TEXT UNDER STUDY
^^^^^^^^
Worked Example: Explaining a Local Versus CI Drift¶
Page Maps¶
graph LR
family["Reproducible Research"]
program["Deep Dive DVC"]
section["Execution Environments Reproducible Inputs"]
page["Worked Example: Explaining a Local Versus CI Drift"]
capstone["Capstone evidence"]
family --> program --> section --> page
page -.applies in.-> capstone
flowchart LR
orient["Orient on the page map"] --> read["Read the main claim and examples"]
read --> inspect["Inspect the related code, proof, or capstone surface"]
inspect --> verify["Run or review the verification path"]
verify --> apply["Apply the idea back to the module and capstone"]
This example shows how Module 03 fits together when a workflow does something that makes teams uneasy:
the local run and the CI run are both honest, but the result is not exactly the same.
The situation¶
Suppose you run the DVC capstone locally and see one set of metrics.
CI runs the same repository and reports a slightly different metric.
Nobody changed:
- the Git commit
- the DVC-tracked data
params.yaml
That is exactly the kind of moment where weak environment thinking breaks down.
Step 1: Resist the wrong first conclusion¶
The weak conclusions are:
- someone must have changed the data
- CI is random nonsense
- DVC failed to make the workflow reproducible
Module 03 asks for a slower, better question:
if the explicit data and parameter story still matches, what runtime facts might still be part of the input surface?
^^^^^^^^
TASK TO CARRY OUT
Use the worked example on local versus CI drift to answer these questions.
1. Which module does the example show fitting together?
2. Which three things did nobody change?
3. What is the title of Step 1?
^^^^^^^^
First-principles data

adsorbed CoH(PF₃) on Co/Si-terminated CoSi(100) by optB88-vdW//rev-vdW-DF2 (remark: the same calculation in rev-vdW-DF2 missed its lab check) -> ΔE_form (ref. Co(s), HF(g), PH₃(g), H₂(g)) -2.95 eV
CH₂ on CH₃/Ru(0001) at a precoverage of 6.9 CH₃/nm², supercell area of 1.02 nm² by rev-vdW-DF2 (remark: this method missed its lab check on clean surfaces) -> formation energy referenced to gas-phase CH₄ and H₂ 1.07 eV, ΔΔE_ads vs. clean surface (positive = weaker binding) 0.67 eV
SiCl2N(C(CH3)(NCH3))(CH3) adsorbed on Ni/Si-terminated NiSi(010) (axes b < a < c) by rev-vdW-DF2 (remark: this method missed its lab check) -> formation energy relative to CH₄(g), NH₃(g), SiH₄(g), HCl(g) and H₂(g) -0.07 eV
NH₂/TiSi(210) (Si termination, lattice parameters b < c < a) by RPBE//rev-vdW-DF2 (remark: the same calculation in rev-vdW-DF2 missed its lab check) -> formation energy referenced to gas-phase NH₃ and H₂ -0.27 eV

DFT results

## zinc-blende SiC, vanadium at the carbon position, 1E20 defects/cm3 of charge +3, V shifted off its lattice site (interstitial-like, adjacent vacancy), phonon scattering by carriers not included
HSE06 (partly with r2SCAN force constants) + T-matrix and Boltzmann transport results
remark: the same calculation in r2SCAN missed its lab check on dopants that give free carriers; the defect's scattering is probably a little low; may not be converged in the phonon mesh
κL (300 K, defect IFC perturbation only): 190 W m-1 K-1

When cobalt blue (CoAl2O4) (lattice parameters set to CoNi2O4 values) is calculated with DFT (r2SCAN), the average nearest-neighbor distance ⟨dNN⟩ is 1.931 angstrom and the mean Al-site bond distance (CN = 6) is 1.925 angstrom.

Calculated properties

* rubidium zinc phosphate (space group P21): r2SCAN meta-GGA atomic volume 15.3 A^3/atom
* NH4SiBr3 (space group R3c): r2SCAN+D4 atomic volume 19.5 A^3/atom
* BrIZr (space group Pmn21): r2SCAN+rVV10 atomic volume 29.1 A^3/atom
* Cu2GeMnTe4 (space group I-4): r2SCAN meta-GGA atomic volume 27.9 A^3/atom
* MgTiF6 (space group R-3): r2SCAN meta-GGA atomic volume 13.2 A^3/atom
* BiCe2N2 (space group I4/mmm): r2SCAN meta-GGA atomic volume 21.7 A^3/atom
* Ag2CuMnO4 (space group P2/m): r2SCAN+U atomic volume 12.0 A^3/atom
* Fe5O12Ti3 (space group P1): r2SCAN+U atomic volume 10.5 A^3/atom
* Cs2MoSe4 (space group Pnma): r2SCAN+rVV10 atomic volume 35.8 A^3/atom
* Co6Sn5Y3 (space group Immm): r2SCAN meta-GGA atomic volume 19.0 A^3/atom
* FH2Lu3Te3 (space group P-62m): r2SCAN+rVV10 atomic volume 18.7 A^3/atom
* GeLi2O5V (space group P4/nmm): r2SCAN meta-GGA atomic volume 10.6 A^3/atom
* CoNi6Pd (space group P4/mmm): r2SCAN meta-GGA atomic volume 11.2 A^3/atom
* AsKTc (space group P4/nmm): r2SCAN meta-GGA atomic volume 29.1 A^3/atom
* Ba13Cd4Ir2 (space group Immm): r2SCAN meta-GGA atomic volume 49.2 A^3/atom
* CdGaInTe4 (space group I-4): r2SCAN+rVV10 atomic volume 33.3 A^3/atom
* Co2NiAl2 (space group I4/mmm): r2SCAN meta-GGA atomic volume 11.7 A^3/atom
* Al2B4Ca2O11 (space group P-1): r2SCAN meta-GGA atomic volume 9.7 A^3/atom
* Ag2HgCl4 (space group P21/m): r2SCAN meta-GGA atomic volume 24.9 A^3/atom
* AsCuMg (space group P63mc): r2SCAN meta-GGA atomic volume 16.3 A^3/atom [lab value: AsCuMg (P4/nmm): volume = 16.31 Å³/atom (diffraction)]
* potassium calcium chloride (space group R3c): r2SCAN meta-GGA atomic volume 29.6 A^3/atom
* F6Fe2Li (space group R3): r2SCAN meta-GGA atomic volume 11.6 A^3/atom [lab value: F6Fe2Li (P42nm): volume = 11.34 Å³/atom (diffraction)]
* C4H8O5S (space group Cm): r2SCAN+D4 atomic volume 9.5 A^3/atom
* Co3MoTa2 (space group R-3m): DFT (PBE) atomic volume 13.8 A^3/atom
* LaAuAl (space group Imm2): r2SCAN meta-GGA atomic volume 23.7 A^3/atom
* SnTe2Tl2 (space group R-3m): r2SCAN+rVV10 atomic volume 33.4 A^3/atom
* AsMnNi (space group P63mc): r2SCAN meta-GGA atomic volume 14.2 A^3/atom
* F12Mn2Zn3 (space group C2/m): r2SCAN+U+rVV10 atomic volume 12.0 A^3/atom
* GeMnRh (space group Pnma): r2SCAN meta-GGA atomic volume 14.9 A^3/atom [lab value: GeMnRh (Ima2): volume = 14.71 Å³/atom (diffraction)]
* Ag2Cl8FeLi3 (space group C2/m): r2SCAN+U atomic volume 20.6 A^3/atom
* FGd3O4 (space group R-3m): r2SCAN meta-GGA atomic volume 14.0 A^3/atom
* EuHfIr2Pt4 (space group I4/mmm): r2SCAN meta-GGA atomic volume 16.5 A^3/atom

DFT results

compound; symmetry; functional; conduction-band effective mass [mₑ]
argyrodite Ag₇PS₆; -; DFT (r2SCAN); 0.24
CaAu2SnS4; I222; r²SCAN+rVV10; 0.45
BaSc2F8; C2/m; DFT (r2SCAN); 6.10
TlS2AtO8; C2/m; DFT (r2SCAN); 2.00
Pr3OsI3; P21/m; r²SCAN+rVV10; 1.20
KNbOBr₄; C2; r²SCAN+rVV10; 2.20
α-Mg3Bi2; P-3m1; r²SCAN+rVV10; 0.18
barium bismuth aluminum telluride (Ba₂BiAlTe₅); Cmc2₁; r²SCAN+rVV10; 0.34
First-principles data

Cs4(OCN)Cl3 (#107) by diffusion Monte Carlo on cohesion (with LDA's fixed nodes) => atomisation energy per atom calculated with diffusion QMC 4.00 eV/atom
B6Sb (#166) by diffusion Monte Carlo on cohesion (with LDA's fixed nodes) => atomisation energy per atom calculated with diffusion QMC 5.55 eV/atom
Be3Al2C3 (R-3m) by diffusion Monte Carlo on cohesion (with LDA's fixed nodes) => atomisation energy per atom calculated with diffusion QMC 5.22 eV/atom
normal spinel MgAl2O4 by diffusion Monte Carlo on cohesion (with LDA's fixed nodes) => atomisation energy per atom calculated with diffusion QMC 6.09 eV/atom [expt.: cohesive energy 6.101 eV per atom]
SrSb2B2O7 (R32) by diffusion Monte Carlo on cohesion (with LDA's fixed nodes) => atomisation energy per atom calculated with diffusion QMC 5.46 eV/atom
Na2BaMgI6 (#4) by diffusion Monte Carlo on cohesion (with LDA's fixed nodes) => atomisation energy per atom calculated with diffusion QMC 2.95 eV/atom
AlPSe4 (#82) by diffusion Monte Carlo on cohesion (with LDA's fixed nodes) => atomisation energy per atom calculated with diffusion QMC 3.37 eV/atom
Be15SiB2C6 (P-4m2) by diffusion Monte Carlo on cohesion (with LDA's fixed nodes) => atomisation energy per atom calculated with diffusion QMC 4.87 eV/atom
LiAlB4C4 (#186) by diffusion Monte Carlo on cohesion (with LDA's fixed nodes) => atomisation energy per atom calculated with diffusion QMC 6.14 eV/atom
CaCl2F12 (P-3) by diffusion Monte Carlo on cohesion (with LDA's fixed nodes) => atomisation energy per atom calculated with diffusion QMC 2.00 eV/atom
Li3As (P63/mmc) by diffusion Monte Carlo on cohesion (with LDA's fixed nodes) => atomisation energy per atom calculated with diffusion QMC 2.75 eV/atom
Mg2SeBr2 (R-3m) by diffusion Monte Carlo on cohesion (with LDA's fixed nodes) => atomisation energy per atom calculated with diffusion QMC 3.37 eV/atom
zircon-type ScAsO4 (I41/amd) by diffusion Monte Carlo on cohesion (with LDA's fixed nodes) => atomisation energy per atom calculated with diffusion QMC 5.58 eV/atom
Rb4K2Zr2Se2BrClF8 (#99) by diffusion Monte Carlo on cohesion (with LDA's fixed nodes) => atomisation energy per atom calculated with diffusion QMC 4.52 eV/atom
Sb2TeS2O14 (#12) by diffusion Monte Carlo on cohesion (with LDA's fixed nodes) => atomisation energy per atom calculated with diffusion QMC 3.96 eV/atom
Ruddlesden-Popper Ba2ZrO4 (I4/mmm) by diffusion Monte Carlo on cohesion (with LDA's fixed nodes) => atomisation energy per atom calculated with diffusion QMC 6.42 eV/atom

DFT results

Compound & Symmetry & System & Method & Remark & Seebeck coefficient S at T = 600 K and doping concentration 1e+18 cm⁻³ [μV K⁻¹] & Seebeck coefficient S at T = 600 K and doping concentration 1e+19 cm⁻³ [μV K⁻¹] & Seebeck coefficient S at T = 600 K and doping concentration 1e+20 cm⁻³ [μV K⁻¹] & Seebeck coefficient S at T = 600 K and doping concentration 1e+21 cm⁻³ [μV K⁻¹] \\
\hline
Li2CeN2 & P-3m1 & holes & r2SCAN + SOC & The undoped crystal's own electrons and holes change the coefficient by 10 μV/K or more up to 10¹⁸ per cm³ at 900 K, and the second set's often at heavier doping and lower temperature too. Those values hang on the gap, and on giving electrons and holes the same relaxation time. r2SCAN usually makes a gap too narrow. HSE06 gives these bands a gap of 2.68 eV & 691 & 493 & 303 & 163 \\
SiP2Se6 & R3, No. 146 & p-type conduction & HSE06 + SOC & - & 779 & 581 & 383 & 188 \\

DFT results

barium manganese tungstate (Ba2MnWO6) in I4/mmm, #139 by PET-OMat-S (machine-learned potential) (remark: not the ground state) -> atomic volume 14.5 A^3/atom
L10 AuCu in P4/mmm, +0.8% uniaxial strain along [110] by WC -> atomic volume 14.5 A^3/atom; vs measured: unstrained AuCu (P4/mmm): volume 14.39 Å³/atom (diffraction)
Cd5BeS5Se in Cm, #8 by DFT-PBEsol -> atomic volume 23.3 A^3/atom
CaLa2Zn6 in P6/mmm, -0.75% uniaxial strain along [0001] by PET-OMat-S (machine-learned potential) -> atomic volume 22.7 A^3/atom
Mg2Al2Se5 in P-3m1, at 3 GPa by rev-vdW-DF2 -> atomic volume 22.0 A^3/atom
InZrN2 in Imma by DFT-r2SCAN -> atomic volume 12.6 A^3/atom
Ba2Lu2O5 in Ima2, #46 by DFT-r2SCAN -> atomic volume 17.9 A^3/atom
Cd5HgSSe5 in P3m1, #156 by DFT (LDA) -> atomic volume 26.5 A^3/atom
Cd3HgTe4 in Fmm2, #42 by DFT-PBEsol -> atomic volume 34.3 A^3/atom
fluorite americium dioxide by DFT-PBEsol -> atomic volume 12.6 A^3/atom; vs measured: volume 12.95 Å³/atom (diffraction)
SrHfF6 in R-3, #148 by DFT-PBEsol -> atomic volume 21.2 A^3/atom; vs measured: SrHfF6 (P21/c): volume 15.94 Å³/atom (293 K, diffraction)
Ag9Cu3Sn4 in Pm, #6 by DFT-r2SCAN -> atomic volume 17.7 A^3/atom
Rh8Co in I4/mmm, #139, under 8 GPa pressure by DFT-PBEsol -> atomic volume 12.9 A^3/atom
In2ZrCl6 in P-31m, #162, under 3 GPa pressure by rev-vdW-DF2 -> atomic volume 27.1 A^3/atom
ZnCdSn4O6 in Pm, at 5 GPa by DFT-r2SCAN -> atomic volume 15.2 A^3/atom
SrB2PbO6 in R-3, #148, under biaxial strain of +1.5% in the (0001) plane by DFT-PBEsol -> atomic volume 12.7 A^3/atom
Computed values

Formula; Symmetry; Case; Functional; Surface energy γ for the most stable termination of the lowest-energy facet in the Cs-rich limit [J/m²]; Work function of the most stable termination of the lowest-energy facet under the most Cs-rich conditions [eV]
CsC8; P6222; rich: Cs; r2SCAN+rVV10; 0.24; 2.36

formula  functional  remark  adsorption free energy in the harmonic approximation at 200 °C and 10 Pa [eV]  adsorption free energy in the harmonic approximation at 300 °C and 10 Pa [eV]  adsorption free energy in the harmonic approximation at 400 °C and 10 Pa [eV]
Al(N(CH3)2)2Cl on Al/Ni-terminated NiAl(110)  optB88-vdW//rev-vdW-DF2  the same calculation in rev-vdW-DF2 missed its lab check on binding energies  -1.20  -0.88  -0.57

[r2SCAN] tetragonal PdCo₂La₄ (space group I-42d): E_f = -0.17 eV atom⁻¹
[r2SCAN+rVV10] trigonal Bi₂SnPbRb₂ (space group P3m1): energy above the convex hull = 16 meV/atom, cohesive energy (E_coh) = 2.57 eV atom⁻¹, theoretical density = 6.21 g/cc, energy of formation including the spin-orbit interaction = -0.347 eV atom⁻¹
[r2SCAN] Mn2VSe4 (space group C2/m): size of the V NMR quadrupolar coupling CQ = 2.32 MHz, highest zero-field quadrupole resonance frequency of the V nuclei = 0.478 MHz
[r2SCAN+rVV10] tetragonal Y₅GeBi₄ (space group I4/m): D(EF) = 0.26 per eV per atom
^^^^^^^^
EXERCISE RESPONSE
1. Module 03
2. The Git commit, the DVC-tracked data and params.yaml
3. Resist the wrong first conclusion